Liner Notes of Ryoji Hojito's CD Aciu!

by Masami Suzuki
(Russian literature scholar)

The people who come to the performance can enter this world themselves, and live in it as characters in the story. At the Vilnius Jazz Festival performance recorded on this CD, the audience was completely absorbed in Hojito Ryoji's story; I know because I saw it with my own eyes and felt it with my whole body. It was as if the entire room had become one living thing, attaining a state of pure happiness. The digital camera set for instant recording (as the DAT being used was in poor condition) no doubt resonated with this happiness. Even the heartbeat of the camera's internal motor accelerated, so this sound was also preserved for the record. Listening to this CD, you will surely resonate with the sound as well. You will feel that you have become a camera, seeing the performance in minute detail.
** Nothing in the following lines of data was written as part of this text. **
largely disordered AuTi–amorphous Al₂O₃ interface by ML-r2SCAN meta-GGA (remark: a learned potential made the glass; this method failed a lab check) → effective work function of the metal on the dielectric 4.02 eV
PtAu on amorphous Al2O3 by ML-r2SCAN meta-GGA (remark: a learned potential made the glass; this method failed a lab check) → effective work function of the metal on the dielectric 5.21 eV
PtW on amorphous HfO2 by ML-r2SCAN meta-GGA (remark: a learned potential made the glass; this method failed a lab check) → effective work function of the metal on the dielectric 4.39 eV
crystalline ScZrN₂–amorphous SiO₂ interface by ML-r2SCAN meta-GGA (remark: a learned potential made the glass; this method failed a lab check) → effective work function of the metal on the dielectric 3.18 eV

Crystal; Space group; Theory; Remark; Highest-frequency Γ mode without LO–TO splitting [cm-1]
Rb3Lu(AsO4)2; P-3m1; ML-DFT (r2SCAN); without LO-TO splitting; 934
Ca2Cd3Se5; I-4m2; ML-DFT (r2SCAN); without LO-TO splitting; 253
NaHoSe2; No. 166; ML-DFT (r2SCAN); without LO-TO splitting; 194
Sn5Se4S; No. 139; ML-r²SCAN+rVV10; without LO-TO splitting; 170
Ba9Pu6Mg3Zr3O28; P31m; ML-DFT (r2SCAN); without LO-TO splitting; 700
BaZnSnS4; No. 40; ML-r²SCAN+rVV10; without LO-TO splitting; 380
RuBi3; No. 204; ML-DFT (r2SCAN); without LO-TO splitting; 192
NaRa3Gd(AsO4)3F; No. 147; ML-DFT (r2SCAN); without LO-TO splitting; 889
Mg3HfO5; No. 14; ML-DFT (r2SCAN); without LO-TO splitting; 751
AgIn4PS8; No. 160; ML-r²SCAN+rVV10; without LO-TO splitting; 416
SrGa2O4; P63; ML-DFT (r2SCAN); without LO-TO splitting; 798
TiIrGeO6; P-31c; ML-r²SCAN+U; without LO-TO splitting; 740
* orthorhombic TeSb$_{2}$ (Imma): ML-r²SCAN compression modulus 36 GPa
* BaCdZnSb2 (Cmme): ML-r2SCAN+rVV10 ΔH$_{f}$ -0.6 eV/atom
* monoclinic B$_{2}$O$_{2}$S (P2$_{1}$/c): ML-PBE0 estimated VBM–CBM gap 5.5 eV
* orthorhombic SbHgCl$_{4}$ (Pnna): ML-r2SCAN and r2SCAN+rVV10 static dielectric constant 20
* monoclinic N$_{14}$H$_{9}$BrO$_{3}$W (P2$_{1}$): ML-r2SCAN+rVV10 ΔH$_{f}$ -0.2 eV/atom
* amorphous As51Sc37Al12 oxide: ML-HSE (remark: a learned potential made the glass) estimated band gap including tail states 4.9 eV
* CaB4O6F2 (P-3): ML-r2SCAN+U+rVV10 G-modulus 36 GPa
* MnCo3Ga4 (P4/mmm): ML-r²SCAN G-modulus 75 GPa
* In(101)/MoO$_{3}$(100) (molybdite type) stack: ML-r2SCAN+rVV10 with HSE06 band edges n-SBH 0.4 eV
* Y2Zn3Ge3 (Pmmm): ML-r²SCAN estimated VBM–CBM gap 0.0 eV
* rhombohedral ScBO$_{3}$ (scandium orthoborate) (R$\bar{3}$c), Be$_{\mathrm{B}}$ center: ML-HSE (remark: further charges may be stable) (+/0) charge transition level above the VBM 0.6 eV
* Cs2GeTe3 (Cmc21), Te on Ge's site: ML-r2SCAN with HSE06 band edges (remark: further charges may be stable) (0/-) charge transition level above the VBM 1.2 eV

Predictions of a model fitted to DFT for materials that may not exist.

face-centered cubic Ac(100) on cubic ZnSe(110) by ML-r²SCAN+rVV10 with HSE06 band edges (remark: this method failed a lab check) → electron injection barrier 0.53 eV
A15 W(100) on trigonal La2O3(0001) by ML-r²SCAN+rVV10 with HSE06 band edges (remark: this method failed a lab check) → electron injection barrier 1.59 eV
trigonal Ag2F(10-10) on SiO2(101) (P41212) by ML-r²SCAN+rVV10 with HSE06 band edges (remark: this method failed a lab check) → electron injection barrier 3.62 eV
P4/nmm ZrSiS(001) on P-3m1 CaZn2P2(0001) by ML-r²SCAN+rVV10 with HSE06 band edges (remark: this method failed a lab check) → electron injection barrier 1.50 eV
hexagonal AuSn(10-10) on orthorhombic Cd2GeAs4(100), lattice match 3 by ML-r²SCAN+rVV10 with HSE06 band edges (remark: this method failed a lab check) → electron injection barrier 0.57 eV
cubic LaMg(110) on InSe(0001) (P63/mmc) by ML-r²SCAN+rVV10 with HSE06 band edges (remark: this method failed a lab check) → electron injection barrier 0.66 eV
P63/mmc Ru(10-11) on F-43m AlP(110) by ML-r²SCAN+rVV10 with HSE06 band edges (remark: this method failed a lab check) → electron injection barrier 0.57 eV
orthorhombic CrB(010) on B1 KF(100) by ML-r²SCAN+rVV10 with HSE06 band edges (remark: this method failed a lab check) → electron injection barrier 1.85 eV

formula  symmetry  method  stiffness matrix element C44 [GPa]
AlInLaN  P4/nmm, #129  ML-r2SCAN  37.7
C10H7Cl2SrO  P-1, #2  ML-r2SCAN+rVV10  8.4
As2CoPdSr  I-4m2, #119  ML-r2SCAN  44.4
Al3SrZn2  P6/mmm, #191  ML-r2SCAN  40.7
CuMnS12V4  C2, #5  ML-r2SCAN+U  15.5
In4IrPd5  P4/mmm, #123  ML-r2SCAN  67.1
Al2Cu10Na  Fmmm, #69  ML-r2SCAN  43.9
V3Rh2Pt3  Immm  ML-r2SCAN  157.1
AsRbTe2Y2  P63/mmc, #194  ML-r2SCAN+rVV10  26.7
Ba4SrZn5  P4/mmm  ML-r2SCAN  16.8
MnIn2F6  Imma  ML-r2SCAN  18.2
BeF2  Ibam, #72  ML-r2SCAN+rVV10  24.9
CoPPdY2  Imm2, #44  ML-r2SCAN  39.6
ErGaSnZn  Pmmm, #47  ML-r2SCAN  36.9
LaS6Tl9  I4/m, #87  ML-r2SCAN+rVV10  14.4
SrYZn4  P6/mmm, #191  ML-r2SCAN  21.7
B2Cu2Ti  I4/mmm, #139  ML-r2SCAN  146.3
PS2Se2Th5  P4/nmm, #129  ML-r2SCAN  33.3
Cl3CrIn  P-1, #2  ML-r2SCAN+U+rVV10  8.1
Pt4InSn3  P63/mmc  ML-r2SCAN  49.2
Ag5F2  C2/m, #12  ML-r2SCAN  23.7
Y6V2InGeMo2  C2/m  ML-r2SCAN+rVV10  42.2
Ba2IrLuSe6  Fm-3m, #225  ML-r2SCAN  23.9
YCs2ScS4  P2/m  ML-r2SCAN+rVV10  29.5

When I started to talk about Hojito's music I ended up telling a fairy tale, and I think the reason has to do with the roots of improvised music. It is said that in ancient times, the sermons chanted by novice ascetic monks became the spirits of chants, flowing through the air and eventually dissolving into it; and that even after thousands of years they still exist, floating in the atmosphere. If true music comes from somewhere, then when we ourselves become mediums who catch these chants and chant-spirits and express them with our own bodies and voices, the result is improvised music. The piano is an extension of the musician's body--just as the voice is. Issunboshi, rampaging inside the demon's stomach, becomes one with the demon and mallet, and the lovely princess, and produces improvised music. Since the birth of life on Earth, the primitive music of various voices, sounds, and chant-spirits have filled the Earth's atmosphere, waiting for the day when they become sounds that can be heard by human ears. But for the very reason that these sounds are complete strangers to Hojito, his music is made more vital by mistakes and chance. Simply becoming aware of the sounds would instantly turn improvised music into something commonplace. Changing the cluster of chaotic sound into the cosmos requires the body itself, transcending consciousness. Hojito's improvised music is inside Hojito; and it is also his attempt to make a part of his being the innumerable musics existing in the air all around him. The attempt is transformed into visible motion, and the movement of the body itself can be heard and seen by the eye as wonderful music. The music of the cosmos, which ranges from the tracks of elementary particles to the movement of the heavenly bodies, on stage becomes Hojito's body, and thus becomes reality.